Roon Radio’s song selections are powered by code that Roon’s software team has subsequently dubbed Valence. This code reportedly learns from the clicks of its 100,000-strong user base to make ongoing improvements to the relevance of its song delivery.
Roon users waking up to v1.7 this morning – a free update for existing subscribers – will see new features that take music discovery re-tooling further still. Powered by Valence, Roon’s home screen now shows a ‘New Releases for You’ section, directly beneath ‘Recently Added’. On mobile devices, it’s under the ‘Discover’ tab.

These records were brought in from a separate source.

GFN1-xTB (tight binding) run on Ga5NPAs3 (Cm) finished: volume = 21.0 A^3/atom
r2SCAN+rVV10 run on Y4Pt4Ga (C2/m) finished: volume = 21.4 A^3/atom
DFT (PBEsol) run on NaAlSi (P4/nmm), under biaxial strain of +1% in the (001) plane finished: volume = 20.8 A^3/atom; vs experimental value: unstrained NaAlSi (P4/nmm): volume 21.03 Å³/atom (diffraction)
HSE12s run on europium dicarbide (C2/c) finished: volume = 18.8 A^3/atom
DFT (PBEsol) run on Ti2TaNbNi2Al10 (I4/mmm) finished: volume = 15.0 A^3/atom
DFT (PBEsol) run on rocksalt terbium monotelluride, under biaxial strain of -1% in the (110) plane finished: volume = 28.7 A^3/atom; vs experimental value: unstrained TbTe (Fm-3m): volume 28.89 Å³/atom (diffraction)
optPBE-vdW run on ordered In0.5Ga0.5P0.5Sb0.5 (P2221) finished: volume = 28.5 A^3/atom
PET-OMat-S (machine-learned potential) run on TaV2Nb2Si10 (I4/mmm), external pressure of 2.5 GPa finished: volume = 13.8 A^3/atom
Calculated properties

At the HSE06@PBE level, orthorhombic cadmium indium aluminum oxide CdInAlO4 (space group Imma) shows a calculated E_g of 2.83 eV. At the GW (G0W0 from PBE) level, tetragonal titanium orthosilicate (space group I41md) shows a calculated E_g of 3.28 eV.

From the press release: “In most streaming apps, ‘New Releases’ are just a list of everything that’s been released this week, or sometimes only certain titles that are being marketed. Valence lets Roon show you new releases you care about, based on your library and listening history. The more you use Roon, the better the ‘New Releases’ will get!”
The inclusion of David Bowie, Nick Cave & The Bad Seeds, The Pet Shop Boys and Plaid are spot on the money for yours truly but Celine Dion’s inclusion (see above) means the code still has some learning to do. Valence needs time to learn from the Roon user base’s clicks. If no-one clicks Dion, she will eventually disappear. Conspiracy theorists stepping into this void with suggestions that someone is paying Roon to ‘push’ Celine Dion are advised to sit down with a cup tea to contemplate that which they don’t yet understand; that not all of it is a plot against them.

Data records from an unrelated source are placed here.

First-principles data

α-cristobalite SiO2(101) with 4.9 single silanols per nm², C atom (in C7H11NZr; bonded to 3 H and N; one of 2 alike) of the adsorbed product of the step O-Zr(C5H5)(NMe2)2* + H → O-Zr(C5H5)(NMe2)* + HNMe2 (earlier: ZrCp(NMe2)3 binds at O-H and loses NMe2 as HNMe2), coverage 0.61 per nm² | PBEsol ΔSCF on r2SCAN+rVV10 geometries (remark: its lab check passed, but had no case like this; the product may have lower forms) | C 1s BE (vs. E_vac of the adsorbate-free surface, one-point calibration to experiment) 290.40 eV
bare (-111) surface of monoclinic HfO₂, Ru atom (bonded to 10 C) of intact adsorbed Ru(EtCp)2, coverage 0.76 per nm² | r2SCAN on r2SCAN+rVV10 geometries | ground-state QTAIM charge of Ru 0.59 e | Bader charge of Ru with the core hole (hole charge included) 0.36 e | core-hole-induced increase in the adsorbate's Bader electron count (overestimates CT) 0.10
bilayer heterostructure of H-MoSTe atop WSe₂ (stacking sequence AbA CaC, S-Mo-Te with S at the interface), sites lettered from the bottom, anions in capitals, strained to a common lattice | optB86b-vdW (remark: not checked against measurements) | potential step ΔV (upper minus lower vacuum) 1402.2 mV | ω_shear (rigid layers) 15.4 1/cm | layer-breathing mode (LBM) frequency for rigid layers 28.0 1/cm
wurtzite zinc oxide, F–N defect pair (F_O–N_O), charge +1, spin 1/2, about Cs symmetry, nucleus: F with 4 Zn at 2.15 to 2.24 Å, part of the defect, 3.21 Å from the atom with the most spin | HSE06 (remark: in a test radical the isotropic part was over 25% off the all-electron value) | principal fluorine-19 hyperfine coupling closest to zero -11.8 MHz | principal value of A(¹⁹F) with the second-largest magnitude -12.9 MHz | principal fluorine-19 hyperfine coupling of greatest magnitude -13.2 MHz | AFC^core(¹⁹F) 1.09 MHz
the gas-phase dissociation PH2(OMe)⁺ → PH2⁺ + OCH3 | ωB97M-V//ωB97X-D3(BJ) (remark: not checked against measurements) | energy change on dissociation at 0 K 4.15 eV
gas-phase reaction GeCl4 + H2S → GeCl3(SH) + HCl | PBE0-D3(BJ) (remark: not checked against measurements) | heat of reaction at 298 K (ΔH, negative if exothermic) 11.1 kJ mol⁻¹ | molar reaction entropy Δ_rS_m at 298 K and 1 bar 16 J/(mol K)
interface between Al- and Al₂-terminated θ-CuAl₂(110) slabs with 8.2 interfacial Cl atoms per nm², listed from the bottom up, close-packed rows parallel | r2SCAN + Landauer transport (remark: this method missed its lab check on sharp joins of pure metals; an idealized interface; tunneling, so only an order of magnitude) | RA 267 fΩ m² | mean reflection coefficient for electrons 99.6 % | Landauer G/A 0.003728 ×10¹⁵ S/m²
an adlayer of NH3 on Rh(111), 1.01 nm² cell | r2SCAN+rVV10//rev-vdW-DF2 (remark: at best metastable in rev-vdW-DF2; the slab's lower magnetic state isn't used) | average adsorption energy per adsorbate at a coverage of 7.9 nm⁻² (negative if bound) -0.64 eV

If we click on David Bowie’s Conversation Piece, the album screen tells us that this is an early years box set featuring recordings that immediately predated Bowie’s 1969 hit single “Space Oddity”. Look carefully down the side of the tracklist and we see another new Roon info panel: ‘Recommended For You’, which in my case displays albums from Echo & The Bunnymen (which I know) but also Common Holly, Allen Stone and Fenella (which I don’t). New music discovery is only two clicks away.
If we click David Bowie’s artist name instead, we are cut over to his artist page and another new feature: below Bowie’s name sits a ‘Play Now’ button. Click that and the Valence code will play songs from what it determines to be his heyday period. I clicked through Valence’s song choices, ready to reprimand it for playing anything released outside of the 1970s and it took six skips before 2002’s “Slow Burn” made an appearance (which isn’t actually that bad).
Roon v1.7’s search reportedly pulls from more metadata points than previous versions but Roon Labs also promises that 1.7’s search is much faster and more accurate to boot. Its slowness for some users has been a long-standing headache so hopefully, this updates resolves those issues.
v1.7 of the Android version of Roon Remote has seen its code reworked for reliable background playback and introduces more elegant behaviour when a phone call comes in or when a headphone jack is removed from the phone’s socket. The Android app’s signal path function will now report exactly what the Google OS is doing to sample rates. Remember the fun I had with that a few weeks ago? For Tidal and Qobuz users, there is now a drop-down to set streaming quality. And anyone running Roon ROCK – on a Nucleus or on a NUC – should expect to see significant performance enhancements.
Our final Roon v1.7 highlight is Live Radio. Not to be confused with Roon Radio, Live Radio is a side menu option that gives us one-click access to over 1000 radio station streams, some available in more than one bitrate. Roon seems to know that I’m in Berlin and lists a broad selection of local stations ahead of its main directory.
A complete list of Roon v1.7’s new features can be found here.
Roon membership is US$119 per year or US$699 for a Lifetime of access. A 14-day trial is also available.